Restricting operations in Russia (without taking formal steps) can result in nationalisation. In spring 2022, the regime made it possible for it to be carried out against companies that have stopped operations in Russia and in which more than 25% of the shares are held by foreign entities from countries described as unfriendly. They go into administration exercised by the Russian authorities, unless they resume operations or sell their shareholdings if they have ceased operations without economic justification or due to an anti-Russian stance. This has persuaded Auchan to continue operating its subsidiaries, in order to avoid such accusations from the regime and takeovers under the pretext of bankruptcy protection and the initiation of proceedings against local management.

Thanks to non-transparent procedures and imprecise regulations, the regime can arbitrarily decide the future of Western companies on the Russian market. An additional problem for businesses in the case of any such decision is the lack of effective avenues of appeal, as local courts are not independent. Russia’s exclusion from the Council of Europe has further limited the ability of businesses whose rights (e.g., property) have been violated to seek redress.

Conclusions and Outlook

Russia is making skilful use of instruments of legal and economic pressure on foreign companies. The legislative changes introduced are designed to reduce the visibility of the negative effects of the war on Russian society, suggest the ineffectiveness of sanctions and encourage Western companies to pressure the home government to lift restrictions or refrain from seizing Russian assets because of potential retaliation. They keep foreign technology, know-how, and capital in Russia and undermine confidence in brands remaining in Russia among Western consumers.

The longer the conflict lasts, the less profitable it will be for companies to not suspend operations in Russia as a means of surviving the difficult times, which means having to decide whether to continue operations or withdraw. Individual decisions by businesses are a product of trying to balance the image and financial losses, but overall they are never beneficial for the business.

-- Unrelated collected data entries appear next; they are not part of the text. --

First-principles data

At the DFT-PBEsol level, the (010) surface of In2Ga2P3Bi in Cm (8.2 Å film) shows a surface energy γ of 0.48 J m-2. According to DFT (LDA), a chlorine atom occupying an oxygen lattice site (Cl_O) (2-fold site) in Li2 O5 Si2 in Ccc2 (1 in 20) has an a-axis lattice constant of 5.854 Å, a b-axis lattice constant of 15.05 Å, a lattice parameter c of 4.697 Å, a doped-site bond distance d_avg, averaged over the 2 nearest neighbours of 2.224 Å and a per-atom volume change ΔV/V0 of 4.294 %. At the r2SCAN+rVV10 level, Mo1 Se4 W1 in Pmma shows a hole conductivity effective mass (directional harmonic mean) of 0.903 m0. At the r2SCAN+D4 level, a free-standing 2D crystal of vulcanite (CuTe) (3 layers) shows a density of states within about 0.2 eV of the Fermi energy of 0.347 states/eV per atom. According to DFT-PBEsol, a slab cut parallel to the (010) plane of Ba1 S2 Sn1 (about 12 Å thick) has a VBM depth below vacuum of 3.76 eV. At the MS2 level, a slab cut parallel to the (001) plane of Mo (about 8 Å thick, with W for the outermost Mo) shows a density of states within about 0.2 eV of the Fermi energy of 1.297 states/eV per atom. According to PBE0@PBE, a Pt1 S4 Sn1(110) slab in Imma (5.1 Å film) has a theoretical minimum direct energy gap of 1.689 eV. According to DFT (LDA), P substituting for S (next to 3 W) in WMoS2Te2 in P3m1 (12.5% P) has a theoretical highest occupied to lowest unoccupied eigenvalue gap of 0.000 eV. According to PET-OMat-S (machine-learned potential), a Hf1 Si2 Ti1(010) slab in P21/m (5.5 Å film) has a surface energy γ of 1.81 J m-2. At the DFT-PBE level, Al1 Bi1 In1 Sb1 in R3m (remark: without LO-TO splitting) shows a highest phonon wavenumber at q = 0 (without LO–TO splitting) of 291 1/cm. At the HSE06@PBE level, Mg3 S1 Se5 Zn3 in Cm shows a theoretical minimum direct energy gap of 2.569 eV. According to HSE06@PBE, an As1 Ga1 In1 P1(010) slab in Pmc21 (21.5 Å film) has a conduction band minimum below the vacuum level of 4.02 eV. At the DFT (LDA) level, a neutral tungsten monovacancy (V_W) in a sheet of S2 W1 (under +1.2% of biaxial strain in its plane, 36-atom cell, W-rich) (remark: doubtful: it includes the strain energy of another functional's geometry) shows an energy of formation of 7.05 eV. At the DFT-r2SCAN level, a neutral tin antisite on the zirconium site (Sn_Zr) in Ba2 O6 Sn1 Zr1 in Fm-3m (40-atom cell) shows a mean radial shift ⟨Δr⟩ of the defect's first neighbours (negative if inward) of -0.019 Å and a largest host-atom relaxation distance of 0.019 Å. According to DFT-PBE, Ge1 Te1 in P63/mmc (remark: doubtful) has a density of states within about 0.2 eV of the Fermi energy of 0.126 states/eV per atom. According to DFT-PBEsol, a Ge1 La1 Pt2 Si1(010) slab in Pmm2 (6.5 Å film) has a work function φ of 4.07 eV. At the DFT-PBEsol level, a ullmannite NiSbS(001) slab (11.7 Å film) shows a work function φ of 4.70 eV. According to optB86b-vdW, a rhombohedral Sb(10-11) slab in R-3m (7.2 Å film) has a work function φ of 4.65 eV. In experiments on Sb (R-3m), the work function is 4.55 eV (polycrystal, preferred literature value). At the PET-MAD-S 1.6 (machine-learned potential) level, Mg2 Sb3 in P-3m1 shows a formation energy per atom of -0.17 eV per atom. At the DFT-PBE level, a neutral copper monovacancy (V_Cu) in Ba2 Cu1 O2 Se1 in P4/mmm (24-atom cell) shows a mean radial shift ⟨Δr⟩ of the defect's first neighbours (negative if inward) of 0.197 Å and a largest host-atom relaxation distance of 0.197 Å. According to DFT (LDA), a La1 Ni2 P2(100) slab in I4/mmm (5.9 Å film) (remark: doubtful: it includes the strain energy of another functional's geometry) has a surface energy γ of 1.65 J m-2. At the DFT-r2SCAN level, a C2 W1 Zr1(11-20) slab in P-6m2 (6.1 Å film) shows a work function φ of 3.45 eV. At the DFT-PBE level, a neutral O interstitial in SrHfCu2Sb4 in P4mm (32-atom cell) shows a largest host-atom relaxation distance of 0.424 Å. At the PBE+D3 level, As1 Ga3 In3 Sb5 in Cm shows a V/N of 31.6 Å^3/atom. At the PBE+D3 level, S6 Si2 Sn1 in C2 shows a formation energy per atom of -0.65 eV per atom. According to PBE+D3(BJ), a free-standing 2D crystal of 3R-NbSe2 (1 layer) has a density of states within about 0.2 eV of the Fermi energy of 0.885 states/eV per atom. At the LAK level, Sn3MoO8 in Immm shows a density of states within about 0.4 eV of the Fermi energy of 0.230 states/eV per atom. At the DFT-PBEsol level, Cu2 Ga1 In1 O4 in P-3m1 shows a wavenumber of the lowest-lying optical phonon at the Brillouin zone centre (negative if imaginary) of 39.72 1/cm. At the PET-OMat-S (machine-learned potential) level, a bromine atom occupying a tellurium lattice site (Br_Te) in Hf3 S1 Se4 Te1 in P3m1 (1 in 4) (remark: doubtful: it includes the strain energy of another functional's geometry) shows a substitution energy of -0.92 eV. At the DFT (LDA) level, a phosphorus atom occupying a selenium lattice site (P_Se) in CdI2-type PtSe2 (1 in 18) (remark: doubtful: it includes the strain energy of another functional's geometry) shows a substitution energy of 0.18 eV. According to DFT-r2SCAN, a hcp Re(10-11) slab (10.5 Å film) (remark: doubtful: it includes the strain energy of another functional's geometry) has a surface energy γ of 3.51 J m-2. At the SevenNet-0 (machine-learned potential) level, an O2 Si1(100) slab in P21 (13.1 Å film) shows a surface energy γ of 1.69 J m-2. Experimentally, O2 Si1 (amorphous) has a mean surface energy of 0.26 J/m² (296 K, total surface energy (enthalpy), heat of solution).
First-principles data

At the r2SCAN+rVV10 level, the etch step (*Si)2(*SiH)SiF + HF(g) + H2O(g) → (*Si)2SiF2 + *SiH2 + H2O(g) (HF breaking the Si-Si dimer bond, with H2O as the proton's relay; biaxially strained by -2%) on Si(100)(2×1) with two H atoms per dimer (one on each Si) (periodic slab with a lateral area of 1.14 nm²) shows a Si-F distance at the transition state (a bond that the reaction forms) of 1.67 Å, a O-H distance at the transition state (a bond that the reaction forms) of 1.01 Å, a Si-H distance at the transition state (a bond that the reaction forms) of 2.08 Å, a scissile F–H bond length in the transition structure of 1.53 Å, a scissile O–H bond length in the transition structure of 1.05 Å and a TS bond distance of the Si–Si bond cleaved in the reaction of 3.25 Å.
At the scalar-relativistic Hartree-Fock level, the Mn + Te system (two neutral atoms in free space) (zero of energy at infinitely separated atoms, lowest electronic state obtained) (remark: not checked against measurements) shows a pair potential V(r) at r = 0.7 Å of 648.4 eV, a pair potential V(r) at r = 0.8 Å of 408.2 eV, a pair potential V(r) at r = 0.9 Å of 267.3 eV, a pair potential V(r) at r = 1 Å of 177.2 eV, a pair potential V(r) at r = 1.1 Å of 117.7 eV and a pair potential V(r) at r = 1.2 Å of 77.83 eV.
According to PBEsol ΔSCF on r2SCAN geometries, an O atom (bonded to 2 Ti at 1.93 to 2.07 Å and 1 Zr at 2.13 Å; 2.0 Å into the monoclinic ZrO2(010) from the electrode's outer plane) in a stack of m-ZrO₂(010) with TiN(001) top and bottom electrodes and 5.5 additional O atoms per nm² (remark: atoms' shifts narrowly missed their lab check; one small model of the interface; the shift's zero is unsure by a few tenths of an eV) has a ΔBE(O 1s) vs. the mean in monoclinic ZrO₂(010) at 3–5.5 Å from the metal of -0.72 eV, an initial-state component of the O 1s binding-energy shift, referenced to the average peak position in m-ZrO₂(010) between 3 and 5.5 Å from the metal of -0.08 eV and a screening part of the O 1s CLS vs. the mean line in m-ZrO₂(010) at 3–5.5 Å from the metal of -0.64 eV.
According to HSE06 ΔSCF on r2SCAN geometries, a Zn atom (with a share of the trapped electrons; neighbours O at 2.06, 2.10 and 2.24 Å; nearest metal Zn at 2.57 Å; 1.67 Å from the defect) at an O vacancy (charge 0; the missing O was bonded to 1 In and 2 Zn; nearest metals Zn at 1.7 Å, Zn at 1.7 Å, In at 2.5 Å, Ga at 3.6 Å and Zn at 3.6 Å) in amorphous InGaZnO₄ cooled from the melt at 270 K/ps (remark: not checked against measurements; a learned potential made the glass) has a ΔBE(Zn 2p) relative to the Zn mean in the defect-free film of -0.07 eV.
At the r2SCAN+rVV10//rev-vdW-DF2 level, the sublimation Zn2(C5H15N2Si)2(Et)2(s) → Zn2(C5H15N2Si)2(Et)2(g) (C5H15N2Si has SMILES CN(C)[N-][Si](C)(C)C) (molecular crystal, space group P-1, 1 formula unit per primitive cell, an ordered model of a disordered crystal) (remark: the same calculation in rev-vdW-DF2 missed its lab check on differences between like compounds) shows a sublimation energy at 0 K without ZPE of 131.8 kJ mol⁻¹ and a heat of sublimation at 298 K (approximated as static energy − 2RT) of 126.8 kJ mol⁻¹.
According to HSE06 on r2SCAN geometries, an O atom (bonded to 1 In and 2 Ga; 3.67 Å from the defect) at interstitial H (charge -1; as a hydroxyl; nearest metals Ga at 2.3 Å, In at 2.5 Å, In at 2.8 Å, In at 3.1 Å and In at 3.4 Å) in amorphous In-Ga oxide (In:Ga = 1:1) (remark: such values missed their lab check; a learned potential made the glass; metals trap two of the electrons, and in HSE06 such forms are almost never as stable as charge +1; includes a lasting rearrangement of the glass) has a ¹⁷O C_Q of 6.49 MHz.
At the HSE06 ΔSCF on r2SCAN geometries level, an O atom (of a hydroxyl; neighbours Zn at 1.96 Å (which has 3 O), Ga at 1.96 Å (5 O), Zn at 2.24 Å (5 O); H at 1.004 Å; 1.0 Å from the defect) at interstitial H (charge -1; as a hydroxyl; nearest metals Ga at 2.4 Å, Zn at 2.4 Å, Zn at 2.6 Å, Zn at 2.7 Å and Zn at 2.9 Å) in amorphous 2:1:2 indium-gallium-zinc oxide (remark: a learned potential made the glass; metals trap two of the electrons, and in HSE06 such forms are almost never as stable as charge +1; includes a lasting rearrangement of the glass; without the cell's charged background, about 0.2 eV higher per unit of positive charge) shows a ΔBE(O 1s) relative to the O mean in the defect-free film of 0.70 eV.
According to r2SCAN+rVV10//rev-vdW-DF2, the reaction Mo((CH3)3CN)2(N(CH3)2)* → Mo((CH3)3CN)(N(CH3)2)* + (CH3)3CN* on Mo(110) (remark: the same calculation in rev-vdW-DF2 missed its lab check; the saddle has no imaginary mode on a rigid slab) has a forward barrier Ea,fwd, referenced to the adsorbed reactant of 0.42 eV.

It is in Poland’s interest to encourage the EU to adopt solutions to persuade businesses to withdraw from Russia. However, the response to the Russian regime’s legal and economic pressure on EU companies should be adopted at the EU level. In view of the ongoing Hungarian presidency of the Council of the EU and post-election changes in EU institutions, the prospect of concrete action will be more likely in the next months when Poland will take over the presidency of the Council. It can therefore prepare concrete proposals for action. Although support for companies leaving the Russian market is unlikely, as especially since 2014 they have known the risks of operating in Russia, it would be feasible to expand the catalogue of areas in which EU entities are banned from operating there (e.g., electronics, certain sectors of the food industry, such as confectionery). Another possibility is to impose sanctions on Russian entities taking advantage of the forced position of EU companies, such as buying back their shares below market value.